No. 2: The Long-Term Plan Is Worse
MAYOR BOB WALKUP tells us the long-term plan will turn Grant Road into a "mini-freeway" that will allow drivers to scoot across town without ever tapping the brakes.
As detailed in these pages ("The Grade Depression," April 18), Walkup's long-range vision calls for Grant Road to be widened to six lanes, with the city demolishing homes and businesses on the north side of the street. The limited-access parkway will tunnel beneath most major intersections, with minor crossings such as Tucson and Columbus boulevards shut down so there are few stoplights along the corridor. Won't that make life better for pedestrians and bikers!
Walkup admits completion of a limited-access parkway is decades off. It will cost hundreds of millions of dollars. And it will slowly strangle local businesses as the Campbell/Grant experience is repeated at intersections over and over again across the city.
It's just not worth the time and expense.
No. 3: We Ought To Have A Choice
IT DIDN'T HAVE TO be this way. In 1985, Tucson voters approved the Neighborhood Protection Amendment, designed to ensure that city voters had a say in decisions to build disruptive freeways through town.

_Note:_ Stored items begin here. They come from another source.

# Phonons of PbF2 in DFT: Na4MnSiPt2Pb4CSeF36

Calculated with VASP (r²SCAN+rVV10) and phonopy.

## The displacements

| Run | Atom | Displacement (Å) | Energy above the undisplaced cell (meV) | Restoring force over displacement (eV/Å²) | Electronic steps |
| --- | --- | --- | --- | --- | --- |
| 1 | F 1 | 0.0119 0.0073 0.0143 | 0.74 | 3.279 | 9 |
| 2 | F 1 | 0.0119 −0.0073 −0.0143 | 0.42 | 2.010 | 9 |
| 3 | F 1 | 0.0000 0.0200 0.0000 | 0.34 | 2.062 | 9 |
| 4 | F 25 | 0.0119 0.0073 0.0143 | 0.86 | 4.041 | 11 |
| 5 | F 25 | 0.0119 −0.0073 −0.0143 | 0.70 | 3.564 | 10 |
| 6 | F 25 | 0.0000 0.0200 0.0000 | 1.03 | 4.322 | 9 |
| 7 | Pb 49 | 0.0119 0.0073 0.0143 | 1.50 | 6.245 | 9 |
| 8 | Pb 49 | 0.0119 −0.0073 −0.0143 | 1.24 | 6.789 | 9 |
| 9 | Pb 49 | 0.0000 0.0200 0.0000 | 1.40 | 6.509 | 10 |
| 10 | F 1 | −0.0119 −0.0073 −0.0143 | 0.65 | 3.549 | 9 |
| 11 | F 1 | −0.0119 0.0073 0.0143 | 0.38 | 1.882 | 9 |
| 12 | F 1 | 0.0000 −0.0200 0.0000 | 0.53 | 2.144 | 10 |
| 13 | F 25 | −0.0119 −0.0073 −0.0143 | 0.76 | 3.950 | 11 |
| 14 | F 25 | −0.0119 0.0073 0.0143 | 0.75 | 3.517 | 9 |
| 15 | F 25 | 0.0000 −0.0200 0.0000 | 0.74 | 4.399 | 10 |
| 16 | Pb 49 | −0.0119 −0.0073 −0.0143 | 0.99 | 6.090 | 9 |
| 17 | Pb 49 | −0.0119 0.0073 0.0143 | 1.50 | 6.865 | 9 |
| 18 | Pb 49 | 0.0000 −0.0200 0.0000 | 1.23 | 6.547 | 10 |

## The run that the report quotes

```
DAV:   4    -0.165471766063E+04   -0.79428E-02   -0.10389E-01  1424   0.179E+00    0.724E-01
DAV:   5    -0.165470686647E+04    0.10794E-01   -0.36626E-02  1352   0.888E-01    0.756E-02
DAV:   6    -0.165470699310E+04   -0.12664E-03   -0.24581E-03  1512   0.168E-01    0.335E-02
DAV:   7    -0.165470701807E+04   -0.24965E-04   -0.90811E-05  1360   0.561E-02    0.202E-02
DAV:   8    -0.165470702286E+04   -0.47870E-05   -0.19021E-05  1000   0.310E-02    0.434E-03
DAV:   9    -0.165470702503E+04   -0.21764E-05   -0.94976E-06   808   0.150E-02    0.382E-03
DAV:  10    -0.165470702708E+04   -0.20477E-05   -0.15227E-06   608   0.110E-02
   1 F= -.16547070E+04 E0= -.16547070E+04  d E =-.127095E-30
```

```
  FREE ENERGIE OF THE ION-ELECTRON SYSTEM (eV)
  ---------------------------------------------------
  free  energy   TOTEN  =     -1654.70702708 eV

  energy  without entropy=    -1654.70702708  energy(sigma->0) =    -1654.70702708
 POSITION                                       TOTAL-FORCE (eV/Angst)
 -----------------------------------------------------------------------------------
      9.34036      8.69418     -2.60859        -0.003673     -0.009596     -0.003159
      9.34036      4.83010     -2.60859        -0.007508      0.009475     -0.007221
      9.34036      0.96602     -2.60859        -0.000069      0.008688      0.000253
      2.98291      8.69418     -2.60859        -0.003749      0.000386     -0.002555
      2.98291      4.83010     -2.60859        -0.002351      0.008321     -0.004538
      2.98291      0.96602     -2.60859        -0.004833      0.005977     -0.003060
      3.37454      2.89806      2.60859         0.009908     -0.007349      0.006215
      3.37454     10.62623      2.60859        -0.001630     -0.009024      0.000725
      3.37454      6.76214      2.60859         0.003594      0.004138      0.002989
      9.73199      2.89806      2.60859         0.001969     -0.005666      0.001368
      9.73199     10.62623      2.60859         0.005551     -0.006066      0.005894
      9.73199      6.76214      2.60859         0.003411     -0.003198      0.002833
      6.16164     12.55827      6.41737        -0.003795     -0.005700      0.005738
      6.16164      8.69418      6.41737        -0.004078     -0.001778      0.002394
      6.16164      4.83010      6.41737        -0.002791     -0.005741      0.005168
      6.16164      8.69418     -1.20018        -0.004735     -0.009362      0.006146
      6.16164      4.83010     -1.20018        -0.001355     -0.001722      0.000657
      6.16164      0.96602     -1.20018        -0.004520     -0.002244      0.006624
      6.55327     -0.96602     -6.41737        -0.003241      0.006032     -0.015415
      6.55327      6.76214     -6.41737         0.009942      0.004982      0.007003
      6.55327      2.89806     -6.41737         0.003721      0.009380     -0.004908
      6.55327      2.89806      1.20018         0.003941      0.003664     -0.004960
      6.55327     10.62623      1.20018         0.000712      0.002678     -0.001065
      6.55327      6.76214      1.20018         0.005881      0.006965     -0.007269
     10.42957     10.62623     -0.48016         0.001250     -0.009752      0.004133
     10.42957      6.76214     -0.48016        -0.002102     -0.004391     -0.001635
     10.42957      2.89806     -0.48016        -0.001438     -0.007966      0.001159
      4.07211     10.62623     -0.48016        -0.002716     -0.009483      0.004179
      4.07211      6.76214     -0.48016        -0.000470     -0.004283     -0.001226
      4.07211      2.89806     -0.48016         0.001265     -0.008208      0.000673
      2.28534      0.96602      0.48016         0.000433     -0.000978     -0.001478
      2.28534      8.69418      0.48016         0.000049      0.008867      0.003978
      2.28534      4.83010      0.48016         0.001747      0.010120     -0.006302
      8.64279      0.96602      0.48016         0.001162      0.010027      0.000065
      8.64279      8.69418      0.48016         0.001951      0.001374     -0.000512
      8.64279      4.83010      0.48016        -0.001160      0.010599     -0.003100
      7.25084     -0.96602     -3.32862         0.002010     -0.011811     -0.011327
      7.25084      6.76214     -3.32862        -0.004979     -0.014738      0.011148
      7.25084      2.89806     -3.32862        -0.000624      0.018753     -0.001674
      7.25084      2.89806      4.28893         0.002120      0.007004     -0.000732
      7.25084     10.62623      4.28893        -0.003163      0.006627     -0.000342
      7.25084      6.76214      4.28893        -0.001272      0.008207     -0.003232
      5.46406     12.55827      3.32862         0.000914     -0.012715      0.001855
      5.46406      8.69418      3.32862        -0.000864     -0.004234      0.000330
      5.46406      4.83010      3.32862         0.002432     -0.004644      0.001722
      5.46406      8.69418     -4.28893         0.000528     -0.019238      0.001980
      5.46406      4.83010     -4.28893         0.006089     -0.003117      0.000433
      5.46406      0.96602     -4.28893        -0.004490     -0.003965      0.001878
      7.97643      8.67418     -4.63329        -0.003913      0.126600     -0.013025
      7.97643      4.83010     -4.63329        -0.004629     -0.049306     -0.014234
      7.97643      0.96602     -4.63329        -0.004973     -0.048637     -0.006549
      7.97643     12.55827      2.98426        -0.004876     -0.001537     -0.012195
      7.97643      8.69418      2.98426        -0.004613     -0.005855     -0.010475
      7.97643      4.83010      2.98426        -0.005065     -0.005639     -0.009097
      4.73847      2.89806      4.63329        -0.011792      0.006380     -0.003735
      4.73847     10.62623      4.63329         0.021050      0.005673      0.024015
      4.73847      6.76214      4.63329         0.005337     -0.002854      0.011620
      4.73847     -0.96602     -2.98426         0.026070      0.006806      0.003948
      4.73847      6.76214     -2.98426        -0.015997      0.006133      0.015756
      4.73847      2.89806     -2.98426         0.004404     -0.002474      0.012075
      4.79771      0.96602      0.82452        -0.003621      0.016194      0.008878
      4.79771      8.69418      0.82452         0.000652      0.000947      0.005500
      4.79771      4.83010      0.82452        -0.010492     -0.002943      0.017283
     11.15516      0.96602      0.82452        -0.005249      0.016211      0.009071
     11.15516      8.69418      0.82452        -0.009884      0.001220      0.006736
     11.15516      4.83010      0.82452         0.001877     -0.003025      0.016046
      7.91720     10.62623     -0.82452         0.001844     -0.001432     -0.030211
      7.91720      6.76214     -0.82452         0.007076     -0.003934      0.008285
      7.91720      2.89806     -0.82452         0.004324     -0.009273     -0.009801
      1.55974     10.62623     -0.82452         0.007031     -0.001022     -0.024408
      1.55974      6.76214     -0.82452         0.004461     -0.009448     -0.009203
      1.55974      2.89806     -0.82452         0.002001     -0.004077      0.001889
 -----------------------------------------------------------------------------------
    total drift:                                0.000336     -0.000046     -0.000207
```

## Frequencies at the wave vectors that the supercell holds, in THz

(0.000, 0.500, 0.500): 1.13 1.13 1.25 1.25 1.43 1.43 1.68 1.68 2.73 2.73 2.90 2.90 3.84 3.84 3.89 3.89 4.34 4.34 4.85 4.85 5.60 5.60 6.52 6.52 6.55 6.55 6.93 6.93 7.26 7.26 7.94 7.94 9.98 9.98 10.25 10.25

(−0.333, 0.000, 0.333): 1.22 1.30 1.60 1.60 1.98 2.23 2.44 2.57 2.57 2.86 3.15 3.28 3.67 3.75 4.20 4.31 4.40 4.48 4.98 5.02 5.40 5.50 5.61 5.88 6.25 6.34 6.41 6.51 6.54 6.58 6.98 7.11 9.12 9.33 10.30 10.35

(0.333, 0.500, 0.167): 1.28 1.28 1.56 1.56 1.73 1.73 2.17 2.17 2.68 2.68 2.93 2.93 3.37 3.37 3.92 3.92 4.25 4.25 4.64 4.64 5.18 5.18 5.78 5.78 6.11 6.11 6.74 6.74 6.92 6.92 7.20 7.20 9.80 9.80 9.95 9.95

Further known sources of error: the phonons' missing dipole–dipole term.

The Neighborhood Protection Amendment is explicit in its requirement that the city present voters with the design and cost of grade-separated intersections so that we could approve or reject the projects.
The city could have followed those guidelines. But instead of giving us the option, the city has packaged these monstrous intersections into a take-it-or-leave-it proposition, completely sidestepping the Neighborhood Protection Amendment.
We don't think the grade-separated intersections are such a bright idea. It may be that the voters of Tucson would disagree, voting overwhelmingly to build 'em, but put it to a vote. City leaders shouldn't be packaging them along with everything else and telling us they won't ever repair a residential street again unless we agree to this. That's blackmail, pure and simple.
Let's have a real debate over the merits of these intersections before committing ourselves to a half-baked plan with an unknown outcome.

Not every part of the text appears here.